There is an interesting trend that is currently taking place in the premier league where former players have been brought back into their former clubs to resurrect dwindling fortunes, more so now than ever before.
In the past there have been cases where former players have stood in charge for a couple of weeks or months but not with the outlook to be there in the long term and the same can be said of Ole’s arrival at United which took place on the 19th of this month last year.
When Solksjaer first came through the doors at Carrington, the idea was that he would bring back the feel-good factor to a club that had and still is in turmoil. After the managerial stint of Moyes, Van Gal and finally the disastrous crash and burn of Mourinho, that ridiculous trifecta had to be terminated with the introduction of someone much, much different.
Hence Ole was brought in, at first as an interim manager as the club focused on finding a suitable individual in a market filled to the brim with low-grade stock.
Every other supposedly competent manager was tied up in a contract in a different club seemingly in secure positions.
Nobody could have anticipated what Solksjaer achieved when he started working with the lads at Manchester United.
Instantaneous effect. 14 consecutive wins.
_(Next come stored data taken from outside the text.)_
Relaxed surfaces of TaW2B (Cmcm)

Miller indices refer to the conventional cell with roughly a = 3.2 Å, b = 21.1 Å, c = 3.2 Å. A slab's termination, or an adsorbate's site, needn't be the most stable one. Unless it was free, the lattice is the bulk crystal's, which may come from another functional.

A (010) slab (2 B, 2 Ta and 4 W atoms), relaxed in PBEsol:
8
Lattice="3.1551 0 0 0 3.211 0 0 0 24.4661" pbc="T T F"
B 0.789 0 7.685
Ta 2.366 1.606 8.156
W 0.789 0 9.97
W 2.366 1.606 11.431
W 0.789 0 13.035
W 2.366 1.606 14.496
Ta 0.789 0 16.31
B 2.366 1.606 16.782

A (111) slab (10 B, 10 Ta and 20 W atoms), relaxed in PBEsol:
40
Lattice="4.5017 0 0 -1.1452 10.6496 0 0 0 24.8624" pbc="T T F"
B 3.981 0.305 7.523
Ta 1.715 0.997 7.646
W 4.002 2.676 7.761
W 1.766 4.157 7.967
W -0.473 5.746 8.136
W 1.768 7.232 8.235
B 1.767 9.69 8.194
Ta -0.494 8.984 8.388
B 0.611 10.628 9.723
Ta 4.016 0.739 9.816
W 1.769 2.419 9.952
W 4.034 3.937 10.117
W 1.79 5.527 10.268
W -0.463 7.043 10.417
Ta 1.783 8.732 10.577
B -0.469 9.495 10.672
Ta 1.804 0.497 12.035
B 2.913 10.384 11.951
W 4.061 2.179 12.202
W 1.815 3.696 12.362
W -0.433 5.289 12.5
W 1.823 6.806 12.66
Ta -0.421 8.488 12.828
B 1.826 9.251 12.911
B 0.706 10.14 14.19
Ta 4.101 0.253 14.286
W 1.845 1.942 14.446
W 4.094 3.458 14.595
W 1.85 5.048 14.745
W -0.386 6.567 14.911
Ta 1.868 8.246 15.047
B -0.374 9.006 15.139
Ta 1.876 0.001 16.475
W 4.117 1.753 16.627
W 1.856 3.239 16.727
B 2.972 9.944 16.668
W -0.383 4.828 16.895
W 1.882 6.309 17.101
Ta -0.333 7.988 17.216
B 1.903 8.68 17.339

A (101) slab (20 B, 20 Ta and 40 W atoms), relaxed in PBEsol:
80
Lattice="4.5017 0 0 0 21.1799 0 0 0 25.0272" pbc="T T F"
B 3.956 11.233 7.52
W 3.943 13.617 7.525
W 1.692 18.152 7.525
B 1.705 20.537 7.52
Ta 1.725 11.935 7.575
W 1.675 15.101 7.592
W 3.926 16.669 7.592
Ta 3.976 19.835 7.575
B 2.774 0.55 8.309
B 0.524 10.04 8.309
Ta 0.534 1.231 8.569
W 2.767 2.986 8.583
W 0.51 4.483 8.624
W 2.76 6.107 8.624
W 0.516 7.604 8.583
Ta 2.784 9.359 8.569
B 1.682 11.124 9.742
W 1.672 13.567 9.738
W 3.923 18.203 9.738
B 3.933 20.646 9.742
Ta 3.924 11.888 9.761
W 3.914 15.093 9.76
W 1.663 16.677 9.76
Ta 1.674 19.882 9.761
B 0.507 0.5 10.793
Ta 2.756 1.268 10.773
W 0.498 2.968 10.768
W 2.742 4.491 10.762
W 0.491 6.099 10.762
W 2.749 7.622 10.768
Ta 0.506 9.322 10.773
B 2.758 10.09 10.793
B 3.881 11.105 11.982
Ta 1.635 11.871 11.991
W 3.882 13.563 11.999
W 1.634 15.085 12.017
W 3.885 16.685 12.017
W 1.631 18.207 11.999
Ta 3.886 19.898 11.991
B 1.63 20.665 11.982
B 2.714 0.515 13.045
Ta 0.458 1.282 13.036
W 2.713 2.973 13.028
W 0.458 4.495 13.01
W 2.709 6.095 13.01
W 0.462 7.617 13.028
Ta 2.709 9.308 13.036
B 0.463 10.075 13.045
B 1.586 11.09 14.234
B 3.836 20.68 14.234
Ta 3.838 11.858 14.254
W 1.594 13.558 14.259
W 3.853 15.081 14.265
W 1.602 16.689 14.265
W 3.845 18.212 14.259
Ta 1.587 19.912 14.254
B 0.411 0.534 15.285
Ta 2.67 1.298 15.266
W 0.421 2.977 15.289
W 2.68 4.503 15.267
W 0.43 6.087 15.267
W 2.671 7.613 15.289
Ta 0.419 9.292 15.266
B 2.662 10.056 15.285
W 3.827 13.576 16.444
W 1.583 15.072 16.403
W 3.834 16.697 16.403
W 1.576 18.194 16.444
Ta 1.559 11.821 16.459
Ta 3.81 19.949 16.459
B 3.82 11.14 16.718
B 1.569 20.63 16.718
W 0.418 4.511 17.435
W 2.668 6.079 17.435
B 2.638 0.643 17.507
Ta 0.367 1.345 17.452
W 2.652 3.027 17.502
W 0.401 7.563 17.502
Ta 2.618 9.245 17.452
B 0.387 9.947 17.507

A (170) slab (10 B, 10 Ta and 20 W atoms), relaxed in PBEsol:
40
Lattice="3.1551 0 0 0 15.4419 0 0 0 24.4535" pbc="T T F"
B 0.789 8.521 7.511
Ta 0.789 6.078 7.748
W 0.789 1.622 7.93
W 2.366 3.759 7.858
B 2.366 7.848 7.924
W 0.789 12.656 7.896
Ta 2.366 10.251 7.965
W 2.366 14.803 7.967
B 0.789 10.883 9.599
Ta 0.789 8.48 9.845
W 0.789 3.919 10.013
W 2.366 6.142 9.952
W 2.366 1.676 10.12
W 0.789 14.905 10.1
Ta 2.366 12.568 10.167
B 2.366 10.17 10.328
B 0.789 13.215 11.867
Ta 0.789 10.81 12.017
W 2.366 8.47 12.138
W 0.789 6.255 12.17
W 0.789 1.795 12.316
W 2.366 4.01 12.284
Ta 2.366 14.896 12.436
B 2.366 12.492 12.587
B 0.789 0.094 14.126
W 0.789 8.589 14.333
Ta 0.789 13.138 14.286
W 2.366 6.345 14.44
W 2.366 10.802 14.353
W 0.789 4.122 14.501
Ta 2.366 1.784 14.609
B 2.366 14.824 14.854
Ta 0.789 0.013 16.489
B 0.789 2.417 16.53
W 2.366 8.643 16.524
W 0.789 10.904 16.486
W 0.789 6.506 16.595
W 2.366 13.05 16.557
Ta 2.366 4.187 16.706
B 2.366 1.744 16.943

A (061) slab (10 B, 10 Ta and 20 W atoms), relaxed in PBEsol:
40
Lattice="3.211 0 0 1.6055 14.2034 0 0 0 26.1681" pbc="T T F"
B 3.211 6.95 7.657
Ta 1.605 5.362 8.136
W 3.211 2.995 8.2
W 1.605 0.878 8.399
W 1.605 12.847 8.513
Ta 1.605 8.312 8.615
W 3.211 10.736 8.639
B 3.211 6.693 9.367
B 3.211 4.869 9.806
W 3.211 0.953 10.515
Ta 1.605 3.255 10.466
W 3.211 12.972 10.69
W 1.606 10.728 10.763
W 3.211 8.541 10.931
Ta 1.605 6.217 11.001
B 3.211 4.589 11.652
B 3.211 2.781 12.165
Ta 1.606 1.156 12.826
W 1.605 13.04 12.865
W 3.211 10.856 13.033
W 1.606 8.626 13.135
Ta 1.605 4.123 13.342
W 3.211 6.442 13.303
B 3.211 2.497 14.003
B 3.211 0.69 14.516
W 1.606 10.941 15.237
Ta 3.211 13.265 15.167
W 3.211 8.754 15.405
W 1.606 6.51 15.478
Ta 1.606 2.024 15.702
W 3.211 4.326 15.653
B 3.211 0.41 16.362
B 1.606 12.789 16.801
W 1.606 8.746 17.529
Ta 3.211 11.17 17.553
W 3.211 6.635 17.655
W 1.606 4.401 17.769
W 3.211 2.284 17.968
Ta 3.211 14.12 18.032
B 1.606 12.533 18.511

A (131) slab (10 B, 10 Ta and 20 W atoms), relaxed in PBEsol:
40
Lattice="4.5017 0 0 1.0661 11.115 0 0 0 25.1369" pbc="T T F"
W 1.798 4.348 7.701
W 4.055 5.746 7.998
B 5.141 9.454 7.985
Ta 2.861 10.126 8.257
B 4.054 8.107 8.369
Ta 1.789 7.384 8.474
W 4.077 0.637 8.685
W 1.835 2.053 9.152
W 4.085 3.561 9.503
W 1.828 5.052 10.06
B 2.902 8.717 10.093
Ta 5.16 9.436 10.327
Ta 4.068 6.675 10.531
B 1.817 7.413 10.802
W 2.913 11.037 10.786
W 4.11 1.367 11.25
W 1.862 2.888 11.717
W 4.112 4.345 12.173
B 5.204 8.016 12.212
Ta 2.951 8.747 12.444
Ta 1.867 5.965 12.693
B 4.115 6.696 12.925
W 5.208 10.366 12.964
W 1.89 0.709 13.42
W 4.144 2.23 13.887
B 3.001 7.298 14.335
W 1.905 3.674 14.351
Ta 5.252 8.037 14.606
Ta 4.16 5.275 14.81
B 1.916 5.995 15.044
W 2.99 9.659 15.077
W 4.169 0.035 15.634
W 1.917 1.544 15.985
W 4.177 2.96 16.452
Ta 3.029 7.327 16.663
B 0.764 6.604 16.768
Ta 1.957 4.586 16.88
W 5.264 8.965 17.139
B 4.179 5.258 17.152
W 3.02 10.363 17.436

A (151) slab (12 B, 12 Ta and 24 W atoms), relaxed in PBEsol with the first 18 atoms held:
48
Lattice="4.5017 0 0 -1.2243 11.9917 0 0 0 26.2948" pbc="T T F"
W 1.738 5.396 10.895
W 4.028 1.597 11.425
B 2.843 9.012 11.542
Ta -0.513 6.9 11.694
Ta 0.592 9.692 11.903
B 1.738 7.58 12.055
W 1.777 3.004 12.173
W 2.843 11.196 12.702
W 4.028 4.34 12.883
W 1.817 0.541 13.412
B 0.632 7.956 13.529
Ta 1.777 5.844 13.681
Ta 2.883 8.637 13.891
B -0.474 6.524 14.043
W 4.068 1.948 14.16
W 0.632 10.14 14.69
W 1.817 3.284 14.87
W 2.883 11.477 15.4
W 3.992 3.809 7.72
B 2.736 11.146 7.692
Ta -0.623 9.054 7.826
Ta 0.469 11.803 8.028
B 1.641 9.81 8.087
W 1.737 5.12 8.331
W 3.979 1.322 8.737
W -0.533 6.479 8.929
W 1.747 2.641 9.374
Ta 1.701 7.972 9.63
B 0.546 10.087 9.58
Ta 2.799 10.771 9.978
B -0.551 8.655 10.06
W 3.997 4.063 10.196
W 1.766 0.264 10.705
B 2.926 6.888 15.514
Ta -0.421 4.785 15.625
Ta 0.678 7.551 15.905
B 1.838 5.452 15.998
W 1.85 0.902 16.135
W 2.921 9.062 16.752
W 4.108 2.26 16.931
W 0.65 10.401 17.327
Ta 1.88 3.739 17.608
B 0.702 5.804 17.715
Ta 2.963 6.497 17.782
B -0.41 4.424 17.929
W 2.89 11.795 17.981
W 0.703 8.023 18.464
W 1.857 1.048 18.605

A (041) slab (8 B, 8 Ta and 16 W atoms), relaxed in PBEsol:
32
Lattice="3.211 0 0 1.6055 12.3274 0 0 0 25.699" pbc="T T F"
Ta 1.606 3.523 7.601
W 3.211 1.331 8.009
B 3.211 4.976 8.456
W 3.211 11.55 8.599
W 1.606 9.342 9.136
B 3.211 3.392 9.268
W 3.211 7.237 9.566
Ta 1.606 4.984 10.122
Ta 1.606 1.949 10.191
W 1.606 12.005 10.644
B 3.211 3.484 11.105
W 3.211 9.867 11.219
W 1.606 7.701 11.733
B 3.211 1.798 11.932
W 3.211 5.614 12.347
Ta 1.606 3.347 12.833
Ta 1.606 0.313 12.866
W 1.606 10.373 13.352
B 3.211 1.862 13.767
W 3.211 8.287 13.966
W 1.606 6.12 14.48
B 3.211 0.175 14.594
W 3.211 3.983 15.055
Ta 1.606 1.71 15.508
Ta 3.211 11.003 15.577
W 1.606 8.75 16.133
B 3.211 0.268 16.431
W 3.211 6.645 16.563
W 1.606 4.437 17.1
B 1.606 11.011 17.243
W 3.211 2.328 17.69
Ta 1.606 0.137 18.098

A (150) slab (8 B, 8 Ta and 16 W atoms), relaxed in PBEsol with the first 13 atoms held:
32
Lattice="3.1551 0 0 0 13.2887 0 0 0 24.94" pbc="T T F"
W 2.366 3.874 10.625
W 0.789 6.114 10.942
W 2.366 8.29 11.307
Ta 0.789 10.617 11.558
B 0.789 13.016 11.754
B 2.366 12.2 12.372
Ta 2.366 1.311 12.568
W 0.789 3.638 12.819
W 2.366 5.814 13.184
W 0.789 8.054 13.501
W 2.366 10.23 13.866
Ta 0.789 12.556 14.117
B 0.789 1.667 14.313
Ta 2.366 10.822 7.541
W 0.789 13.005 7.771
W 2.366 1.916 8.183
W 0.789 4.185 8.479
W 2.366 6.313 8.792
Ta 0.789 8.671 9.011
B 0.789 11.067 9.199
B 2.366 10.237 9.802
Ta 2.366 12.641 10.022
W 0.789 1.677 10.261
B 2.366 0.86 14.947
Ta 2.366 3.306 15.101
W 0.789 5.601 15.384
W 2.366 7.743 15.639
W 0.789 9.972 15.994
W 2.366 12.091 16.327
Ta 0.789 1.196 16.679
B 0.789 3.484 16.84
B 2.366 2.791 17.287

Major top-level scalps in the league.
Finally, the culmination of the honeymoon with an impossible comeback against PSG away that led to calls for him taking over the club as permanent manager.
He got the job.
All this success eventually deteriorated into losses against weak sides, draws and embarrassments that led to people questioning if indeed the fans, the media and even the club had not been taken over by euphoria especially after the PSG game.
People begun to wonder if it was a bit naïve to have a barely experienced manager like Ole take over the reigns at the club.
Others wondered whether the club had taken advantage of the blind optimism of the fans and gone for the relatively cheaper option of having Ole take charge rather than get into the complicated hustle of searching and paying out the contract of a top-class manager.
Nobody really knows for sure but there has been a lot to be positive about and a lot to be negative about almost in equal measure.
However, what we can see as United fans is a plan.
That is where the similarities with the Solksjaer clones probably end.
Over the past couple of months, we have seen a conscious clamor for ‘legends’ after managers have been sacked.
Lampard, arguably the most successful of the clones took over Chelsea after Sarri took off to Italy.
Freddie Ljungberg, ironically a member of the invisibles but has been nothing but visible being the only manager to not have a honey moon period at Arsenal.
Duncan Ferguson then followed at Everton and lead them to an emphatic win at Chelsea and has gone on to draw with Manchester United away as well.
Finally, there is talk of Arteta taking over at Arsenal for a besieged Freddie Ljungberg in what is most likely to be the biggest mistake of Arteta’s career.
I will probably dissect this in an opinion piece if at all the rumors become true.
The premier league managerial landscape is changing. The old guards simply aren’t cutting it anymore and it appears that Solksjaer’s relative success at United has led to more clubs being more willing to take a gamble on the next generation of managers.
It may be a big mistake but nobody can really deny, except Arsenal fans, what an amazing feeling it is having former players achieving success at the clubs they used to play for.
I am all in with Solksjaer in his project at United.
I imagine Arsenal fans are all in if Arteta takes over the reins.
It will definitely be a fantastic couple of years in the premier league.